Specify each parameter using the --set key=value[,key=value] argument to helm install. For example,

$ helm install my-release \
  --set kafka.replicaCount=3 \
  bitnami/dataplatform-bp2

The above command deploys the data platform with Kafka with 3 nodes (replicas).

In case you need to deploy the data platform with Tanzu Observability Framework for all the applications (Kafka/Spark/Elasticsearch/Logstash) in the data platform, you can specify the 'enabled' parameter using the --set <component>.metrics.enabled=true argument to helm install. For Example,

$ helm install my-release bitnami/dataplatform-bp2 \
    --set kafka.metrics.kafka.enabled=true \
    --set kafka.metrics.jmx.enabled=true \
    --set spark.metrics.enabled=true \
    --set elasticsearch.metrics.enabled=true \
    --set logstash.metrics.enabled=true \
    --set wavefront.enabled=true \
    --set wavefront.clusterName=<K8s-CLUSTER-NAME> \
    --set wavefront.wavefront.url=https://<YOUR_CLUSTER>.wavefront.com \
    --set wavefront.wavefront.token=<YOUR_API_TOKEN>

The above command deploys the data platform with the Tanzu Observability Framework.
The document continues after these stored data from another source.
Simulation summary

Experimentally, CaO (Fm-3m) has a band gap of 6.9 eV (rocksalt) and a smallest direct gap of 6.88 eV (NaCl structure, 2 K, at X). Calculations on lime (CaO) with QSGW with the vertex yield an E_g (QSGW with vertex corrections) of 7.31 eV and an E_g^dir (QSGW + vertex) of 7.74 eV.

Calculations on cubic ordered Rb0.5K0.5I [Fm-3m, No. 225] with QSGW with the vertex yield an E_g (QSGW with vertex corrections) of 5.90 eV and an E_g^dir (QSGW + vertex) of 6.25 eV.

With QSGW with the vertex, we obtain for tetragonal LaOCl [P4/nmm, No. 129] an E_g (QSGW with vertex corrections) of 7.01 eV and an E_g^dir (QSGW + vertex) of 7.01 eV.

Calculations on rhombohedral LiTlO2 [R-3m, No. 166] with QSGW with the vertex yield an E_g (QSGW with vertex corrections) of 2.81 eV and an E_g^dir (QSGW + vertex) of 2.97 eV.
Computed values

When MgHg2STe2 [P3m1, No. 156] is calculated with rMGGAC, the electron effective mass m* is 0.12 m₀.
We ran r²SCAN on Cs2LiIrCl6 [Fm-3m, No. 225] and found that its electron effective mass m* is 0.83 m₀.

Calculated properties

TiTa2VS8 in P2/m
functional: r2SCAN+D3(BJ)
volume: 19 Å³ per atom

half-Heusler TiPtGe, under uniaxial strain of +1.5% in the [110] direction
functional: LDA
volume: 17 Å³ per atom

La2Zn6SiGe in Amm2
functional: PET-OMat-S (machine-learned potential)
volume: 19 Å³ per atom

GaAl3As4 in R3m
functional: PBEsol
volume: 23 Å³ per atom

VIrCoGa in F-43m
functional: N12
volume: 13 Å³ per atom

MgZnPt6 in Fm-3m, -2.4% isotropic strain within the (111) plane
functional: HSE06
volume: 14 Å³ per atom

Ni3Te4 in C2/m
functional: PBEsol
volume: 19 Å³ per atom

cubic perovskite LaScO3
functional: PET-OMat-S (machine-learned potential)
volume: 14 Å³ per atom
experiment: LaScO3 (Pnma): volume = 13.31 Å³/atom (diffraction)

Na2Hg2CaBi2 in R-3m, +2% isotropic strain within the (0001) plane
functional: MACE-MPA-0 (machine-learned potential)
volume: 32 Å³ per atom

In3Ag2Co2Sb3 in P3m1, -2.4% uniaxial strain along [1-100]
functional: PET-OMat-S (machine-learned potential)
volume: 22 Å³ per atom

TiMnCoSn in F-43m
functional: LDA
volume: 13 Å³ per atom

cubic perovskite BaVO3
functional: LDA+U
volume: 12 Å³ per atom

Hf2GaC in R3m, at 2 GPa
functional: PET-OMat-S (machine-learned potential)
volume: 16 Å³ per atom

SnGe11Si2 in R3m, under 2 GPa
functional: PBEsol
volume: 23 Å³ per atom

WSnO4 in Pnna
functional: PBEsol
volume: 14 Å³ per atom
experiment: volume = 13.65 Å³/atom (diffraction)

Co in Pm-3n
functional: HSE06
volume: 12 Å³ per atom
experiment: Co (Fm-3m): volume = 11.17 Å³/atom (diffraction)

CdS in P3m1
functional: LDA
volume: 24 Å³ per atom
experiment: CdS (F-43m): volume = 24.81 Å³/atom (diffraction)

Ta3HfO8 in I4/mmm
functional: MACE-MPA-0 (machine-learned potential)
volume: 11 Å³ per atom

Ti2SnMoS8 in Pmm2
functional: rev-vdW-DF2
volume: 20 Å³ per atom

hexagonal FeGe in P6/mmm, +1.5% uniaxial strain along [0001]
functional: MACE-MPA-0 (machine-learned potential)
volume: 14 Å³ per atom
experiment: unstrained FeGe (P213): volume = 12.89 Å³/atom (diffraction)

Zr2GeC MAX phase
functional: r2SCAN
volume: 17 Å³ per atom

LaRuGe in P4/nmm
functional: r2SCAN
volume: 22 Å³ per atom

GeSe in F-43m
functional: LDA
volume: 29 Å³ per atom
experiment: GeSe (Pnma): volume = 22.91 Å³/atom (diffraction)

Ca2V2S3O3 in Fmm2
functional: PBEsol
remark: not the ground state
volume: 15 Å³ per atom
Simulation summary

## Zr3Ni4Zn2 (space group C2/m)
r2SCAN meta-GGA results
mean distance from the Zr site to its first shell of neighbours: 2.870 Å

## Zr7Mn2 (space group C2/m)
r2SCAN meta-GGA results
mean distance from the Zr site to its first shell of neighbours: 3.148 Å

## Zr2SnS4Te2 (space group Cm)
r2SCAN+rVV10 results
mean distance from the Zr site to its first shell of neighbours: 2.685 Å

Alternatively, a YAML file that specifies the values for the above parameters can be provided while installing the chart. For example,

$ helm install my-release -f values.yaml bitnami/dataplatform-bp2

Tip

: You can use the default values.yaml

Configuration and installation details

Rolling VS Immutable tags

It is strongly recommended to use immutable tags in a production environment. This ensures your deployment does not change automatically if the same tag is updated with a different image.

Bitnami will release a new chart updating its containers if a new version of the main container, significant changes, or critical vulnerabilities exist.

Troubleshooting

Find more information about how to deal with common errors related to Bitnamis Helm charts in this troubleshooting guide.
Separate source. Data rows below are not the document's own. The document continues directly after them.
Calculations on CuF₂ (Pna2₁) with r²SCAN yield a largest atomic magnetic moment of 0.74 μB, a μ_0M_s of 0.00 T and a magnetic energy difference ΔE = E_other − E_FM (lowest-energy other order) of -25 meV per magnetic atom. Experimentally, CuF2 (P21/c) has an ordered moment of 0.75 μB (for Cu, at 1.9 K, by neutron diffraction, on a powder).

DFT results

Formula; Space group; Case; experiment; Functional; Remark; Result
SnP2O7; R-3; -; -; r2SCAN; -; "G-modulus 45 GPa; E-modulus 109 GPa"
Li3CoMnAlMo2O8; C222; -; -; r²SCAN+U; -; magnetic moment per atom 0.0 Bohr magnetons per atom
FeCo8Ir3B4; Pm; -; -; r2SCAN; -; formation energy from the elements -0.1 eV/atom
RuPd3P5; Pc; -; -; r²SCAN+rVV10; -; magnetic moment per atom 0.0 Bohr magnetons per atom
Sb2SiSe5; P2_1/c; -; -; r²SCAN+rVV10; -; magnetic moment per atom 0.0 Bohr magnetons per atom
BiVTcO6; P1; -; -; HSE06; -; "largest local moment 1.48 Bohr magnetons; saturation magnetization 0.26 T"
YFeInO4; Cm; -; -; r²SCAN+U; -; magnetic moment per atom 0.0 Bohr magnetons per atom
LaAlSi2; P-3m1; -; -; r2SCAN; -; "density 4.24 g cm⁻³; signed distance to the hull of all other phases (positive above) -5 meV atom⁻¹; atomization energy per atom 4.78 eV/atom; DOS at the Fermi level 0.29 per eV per atom"
MnPd4Pt4; I4/mmm; -; -; r2SCAN; -; "density 15.49 g cm⁻³; signed distance to the hull of all other phases (positive above) 20 meV atom⁻¹; atomization energy per atom 4.93 eV/atom; DOS at the Fermi level 0.99 per eV per atom"
AgBBr4; I-4; -; -; HSE06; -; calculated VBM–CBM gap 4.7 eV
Nb3InBi; P4/nmm; -; -; r²SCAN+rVV10; -; "signed distance to the hull of all other phases (positive above) 30 meV atom⁻¹; DOS at the Fermi level 0.62 per eV per atom"
Fe3Ge; I4/mmm; -; -; r²SCAN+rVV10; -; calculated VBM–CBM gap 0.0 eV
InRhTiO5; P2_1/c; -; -; r2SCAN; -; formation energy from the elements -2.0 eV/atom
Ge2As2Te5; P-3m1; -; -; G0W0 from HSE06 with spin-orbit coupling; -; "signed inversion gap at the G0W0 level (negative when bands are inverted) 0.48 eV; class margin from G₀W₀ quasiparticle energies 0.48 eV; lasting inversion energy from one-shot GW 0.48 eV"
titania; C2/c; -; TiO2 (P42/mnm): volume 10.41 Å³/atom (diffraction); r2SCAN; -; volume per atom 16 Å³ per atom
FeScSb2O6; P2_1/c; -; -; r²SCAN+U+rVV10; -; "largest local moment 3.91 Bohr magnetons; saturation magnetization 0.00 T; energetic preference for ferromagnetism over the lowest-lying alternative ordering -192 meV per magnetic atom"
Ba2MoN2; I4/mmm; -; -; r2SCAN; -; formation energy from the elements -0.5 eV/atom
NiTi3N4(0 0 1) surface; P2_1/m; -; -; r2SCAN; -; γ_surf 1.2 J/m^2
BaSnMoO6; P2_1/m; -; -; r2SCAN; -; magnetic moment per atom 0.0 Bohr magnetons per atom
MnSi2B12; Pnma; -; -; r2SCAN; -; formation energy from the elements -0.1 eV/atom
Sr3YScAs4; Cmc21; -; -; r2SCAN; -; formation energy from the elements -1.4 eV/atom
SrCdSn; P63mc; (10-11) surface; -; r²SCAN+rVV10; -; γ_surf 0.9 J/m^2
CoTi2WN5; C2/m; -; -; r2SCAN; -; formation energy from the elements -0.9 eV/atom
PbZn(OH)6; R-3; -; -; r²SCAN+rVV10; -; magnetic moment per atom 0.0 Bohr magnetons per atom
Ag3ScGeO5; R-3m; -; -; r2SCAN; -; formation energy from the elements -1.4 eV/atom
Pb4Fe3ScO4(BO3)4; P21/c; -; -; r²SCAN+U+rVV10; -; formation energy from the elements -2.2 eV/atom
LiBa3RuNb4O15; Pmc21; (101) surface; -; r2SCAN; perhaps lowered by a distortion; γ_surf 1.1 J/m^2
CoB2O3F(NO3); R3; -; -; r²SCAN+U+rVV10; -; formation energy from the elements -1.7 eV/atom
FeCo2; I4/mmm; -; -; r2SCAN; -; magnetic moment per atom 2.2 Bohr magnetons per atom
ZrTiCr2As2; Pmc2_1; double counting: fixed, bands: pbesol, kelvin: 600; -; PBEsol+DMFT at 600 K with a fixed double counting, paramagnetic; -; "DMFT spectral gap in the paramagnetic state 0.0 eV; m*/m_DFT from DMFT 3.56; electronic specific heat coefficient γ per formula unit from dynamical mean-field theory 67.1 mJ/(mol K²); long-time local moment from DMFT 1.96 Bohr magnetons; DMFT local moment μ_loc (instantaneous) 2.76 Bohr magnetons"
YO2; I4/mmm; -; YO2 (P21/c): volume 17.16 Å³/atom (diffraction); r2SCAN; -; volume per atom 13 Å³ per atom
TiCrSi2; Pnma; -; -; r2SCAN; -; volume per atom 13 Å³ per atom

In order to render complete information about the deployment including all the sub-charts, please use --render-subchart-notes flag while installing the chart.

Notable changes

0.3.0

Elasticsearch dependency version was bumped to a new major version changing the license of some of its components to the Elastic License that is not currently accepted as an Open Source license by the Open Source Initiative (OSI). Check Elasticsearch Upgrading Notes for more information.
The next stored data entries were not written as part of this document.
First-principles data

Crystal, Case, Functional, Remark, Result
amorphous Al2O3 film surface with an areal OH density of 7.2/nm², "reaction O-H* + MoOCl4 → O-MoOCl3* + HCl at a full inhibitor layer of aniline (bound by aniline + OH* → C6H6N* + H2O; 4.5 per nm²), surface cell area 1.11 nm², p = 10 Pa", transition-state theory on HSE06-D3(BJ)//r2SCAN+rVV10, "not checked against measurements; from a constrained structure, not a true saddle; one patch of a glass that a learned potential made; the slab has a lower form; with estimated vibrations", "base-10 logarithm of the reactive sticking coefficient, 400 °C -21.2"
clean Mo(110), "reaction Mo(NMe2)4 → C8H23MoN4* + H* (by C-H scission; Mo(NMe2)4 = tetrakis(dimethylamido)molybdenum) at a full inhibitor layer of bis(dimethylamino)dimethylsilane (bound by SiMe2(NMe2)2 → SiC6H17N2* + ½ H2; 2.0 per nm²), surface cell area 1.54 nm², p = 10 Pa", transition-state theory on optB88-vdW//r2SCAN+rVV10, "not checked against measurements; the inhibitors move aside, over an unknown barrier; with estimated vibrations", "base-10 logarithm of the reactive sticking coefficient, 250 °C -17.6"
bare Ru(0001), "reaction OctSH → C8H17S* + H* (by S-H scission; OctSH = 1-octanethiol), 1.57 nm² cell, gas at 10 Pa", transition-state theory on rev-vdW-DF2//r2SCAN+rVV10, this method missed its lab check on sticking probabilities; an upper limit; no saddle was found, "base-10 logarithm of the reactive sticking coefficient, 250 °C 0.0"
pristine TiN(100), "reaction Mo(MeCp)(CO)2(NO) → O* + C8H7MoNO2* (Mo(MeCp)(CO)2(NO) = dicarbonyl(methylcyclopentadienyl)(nitrosyl)molybdenum) at a full inhibitor layer of acetylacetone (enol) (bound by Hacac → C5H7O2* + ½ H2; 3.4 per nm²), surface cell area 1.78 nm², p = 10 Pa", transition-state theory on optB88-vdW//r2SCAN+rVV10, not checked against measurements; with estimated vibrations, "base-10 logarithm of the reactive sticking coefficient, 250 °C -19.1"
gas-phase reaction Ru(EtCp)2 + Si(OH)(NH2)3 → Ru(OSi(NH2)3)(EtCp) + EtCpH, second reactant: a molecular model of a silanol on nitride; surface modeled: silicon nitride; EtCpH: 1-ethylcyclopentadiene, transition-state theory with Eckart tunneling on ωB97M-V//ωB97X-D3(BJ), "not checked against measurements; another of the model's groups binds in the highest saddle, which may lie too low; part of the path wasn't followed, so the barrier may be higher", "log₁₀ reaction probability per collision (100 °C, high-pressure limit) -30.5; log₁₀ reaction probability per collision (200 °C, high-pressure limit) -25.6; log₁₀ reaction probability per collision (300 °C, high-pressure limit) -22.3; log₁₀ reaction probability per collision (400 °C, high-pressure limit) -20.1"
gas-phase abstraction Ir(EtCp)(chd) + CH3 → Ir(cyclo[C(CH2CH2)CHCHCHCH])(chd) + CH4, "chd: 1,3-cyclohexadiene", transition-state theory with Eckart tunneling on ωB97M-V//ωB97X-D3(BJ), not checked against measurements, "log₁₀ reaction probability per collision (100 °C, high-pressure limit) -11.3; log₁₀ reaction probability per collision (200 °C, high-pressure limit) -10.0; log₁₀ reaction probability per collision (300 °C, high-pressure limit) -9.1; log₁₀ reaction probability per collision (400 °C, high-pressure limit) -8.4"
gas-phase ligand-exchange reaction RuCl2(CO)3 + BH3 → RuHCl(CO)3 + BH2Cl, -, transition-state theory with Eckart tunneling on ωB97M-V//ωB97X-D3(BJ), "not checked against measurements; in ωB97M-V at 300 °C it's limited by collisions, so only an upper bound; overstated, as the saddle lies below the reactants", "log₁₀ reaction probability per collision (100 °C, high-pressure limit) 0.0; log₁₀ reaction probability per collision (200 °C, high-pressure limit) 0.0; log₁₀ reaction probability per collision (300 °C, high-pressure limit) 0.0; log₁₀ reaction probability per collision (400 °C, high-pressure limit) 0.0"
amorphous SiO2 with 4.1 OH per nm², "reaction [C4H12NSi]* + Ru(cymene)(chd) → [C4H12NSi]Ru(cymene)* + chd (Ru(cymene)(chd) = (1,3-cyclohexadiene)(p-cymene)ruthenium) at a full inhibitor layer of bis(dimethylamino)dimethylsilane (bound by SiMe2(NMe2)2 + H* → SiC4H12N* + C2H7N; 2.1 per nm²), 1.45 nm² cell, gas at 10 Pa", transition-state theory on r2SCAN+rVV10, not checked against measurements; no saddle was found; one patch of a glass that a learned potential made; the products lie above the transition state; the slab has a lower form; with estimated vibrations, "base-10 logarithm of the reactive sticking coefficient, 250 °C -29.6"
clean W(110), "reaction SiH(NMe2)3 → Si(NMe2)3* + H* (SiH(NMe2)3 = tris(dimethylamino)silane) at a full inhibitor layer of butanethiol (bound by BuSH → C4H9* + S* + ½ H2; 2.7 per nm²), less one molecule per cell,, surface cell area 1.48 nm², p = 10 Pa", transition-state theory on optB88-vdW//r2SCAN+rVV10, "not checked against measurements; the inhibitors move aside, over an unknown barrier; with estimated vibrations", "base-10 logarithm of the reactive sticking coefficient, 250 °C 0.0"
addition channel of the gas-phase MoOCl3 + H2 reaction leading to MoH(OH)Cl3, -, transition-state theory with Eckart tunneling on ωB97M-V//ωB97X-D3(BJ), not checked against measurements; may be far slower at low pressure, "log₁₀ reaction probability per collision (100 °C, high-pressure limit) -26.0; log₁₀ reaction probability per collision (200 °C, high-pressure limit) -21.5; log₁₀ reaction probability per collision (300 °C, high-pressure limit) -18.5; log₁₀ reaction probability per collision (400 °C, high-pressure limit) -16.4"
gas-phase ligand-exchange pathway from SiCl(CH3)3 + SiH3N(CH3)2 to SiCl(CH3)2(N(CH3)2) + SiH3CH3, -, transition-state theory with Eckart tunneling on ωB97M-V//ωB97X-D3(BJ), not checked against measurements, "log₁₀ reaction probability per collision (100 °C, high-pressure limit) -31.5; log₁₀ reaction probability per collision (200 °C, high-pressure limit) -26.5; log₁₀ reaction probability per collision (300 °C, high-pressure limit) -23.1; log₁₀ reaction probability per collision (400 °C, high-pressure limit) -20.8"
gas-phase reaction CoCp(CO)2 + Si(CH3)(OSiH3)3 → Co(CH3)(CO)2 + Si(OSiH3)3(cyclo[CHCHCHCHCH]), second reactant: a molecular model of a methyl; surface modeled: a low-k organosilicate, transition-state theory with Eckart tunneling on ωB97M-V//ωB97X-D3(BJ), "not checked against measurements; needs a change of spin, so may be far slower", base-10 logarithm of the probability of reaction per collision on the triplet surface at 100 °C in the high-pressure limit -39.7; base-10 logarithm of the probability of reaction per collision on the triplet surface at 200 °C in the high-pressure limit -32.7; base-10 logarithm of the probability of reaction per collision on the triplet surface at 300 °C in the high-pressure limit -28.1; base-10 logarithm of the probability of reaction per collision on the triplet surface at 400 °C in the high-pressure limit -24.8
gas-phase ligand-exchange reaction IrCl3 + Zn(C2H5)2 → Ir(C2H5)Cl2 + Zn(C2H5)Cl, -, transition-state theory with Eckart tunneling on ωB97M-V//ωB97X-D3(BJ), "not checked against measurements; overstated, as the saddle lies below the reactants; strong spin-orbit coupling is left out", "log₁₀ reaction probability per collision (100 °C, high-pressure limit) 0.0; log₁₀ reaction probability per collision (200 °C, high-pressure limit) -0.1; log₁₀ reaction probability per collision (300 °C, high-pressure limit) -0.5; log₁₀ reaction probability per collision (400 °C, high-pressure limit) -1.3"
"amorphous MoO3, OH coverage 4.1 nm⁻² (native MoOx model)", "reaction O-H* + Hf(MeCp)2Me(OMe) → O-Hf(MeCp)2Me* + MeOH (Hf(MeCp)2Me(OMe) = methoxo(methyl)bis(methylcyclopentadienyl)hafnium), surface cell area 1.46 nm², p = 10 Pa", transition-state theory on r2SCAN+rVV10, "this method missed its lab check on sticking probabilities; a lower, reacted state exists; an upper limit; from a constrained structure, not a true saddle; one patch of a glass that a learned potential made; with estimated vibrations", "base-10 logarithm of the reactive sticking coefficient, 250 °C -0.2"
amorphous HfO2 with 6.7 OH per nm², "reaction O-H* + Hf(NMe2)4 → O-Hf(NMe2)3* + HNMe2 (Hf(NMe2)4 = tetrakis(dimethylamido)hafnium) at a full inhibitor layer of butanethiol (bound by BuSH + OH* → C4H9S* + H2O; 3.3 per nm²), 1.19 nm² cell, gas at 10 Pa", transition-state theory on rev-vdW-DF2//r2SCAN+rVV10, not checked against measurements; no saddle was found; one patch of a glass that a learned potential made; the products lie above the transition state; with estimated vibrations, "base-10 logarithm of the reactive sticking coefficient, 250 °C -9.6"
gas-phase ligand-exchange reaction Rh(CH2CHCH2)3 + SiH2Cl2 → Rh(CH2CHCH2)2Cl + SiH2ClCH2CHCH2, -, transition-state theory with Eckart tunneling on ωB97M-V//ωB97X-D3(BJ), "not checked against measurements; part of the path wasn't followed, so the barrier may be higher", "log₁₀ reaction probability per collision (100 °C, high-pressure limit) -15.8; log₁₀ reaction probability per collision (200 °C, high-pressure limit) -13.8; log₁₀ reaction probability per collision (300 °C, high-pressure limit) -12.5; log₁₀ reaction probability per collision (400 °C, high-pressure limit) -11.5"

Regular upgrade is compatible from previous versions.

Upgrading

To 2.0.0

This major updates the wavefront subchart to it newest major, 3.0.0, which contains a new major for kube-state-metrics. For more information on this subchart's major, please refer to wavefront upgrade notes.

To 1.0.0

The affinity rules have been updated to allow deploying this chart and the dataplatform-bp1 chart in the same cluster.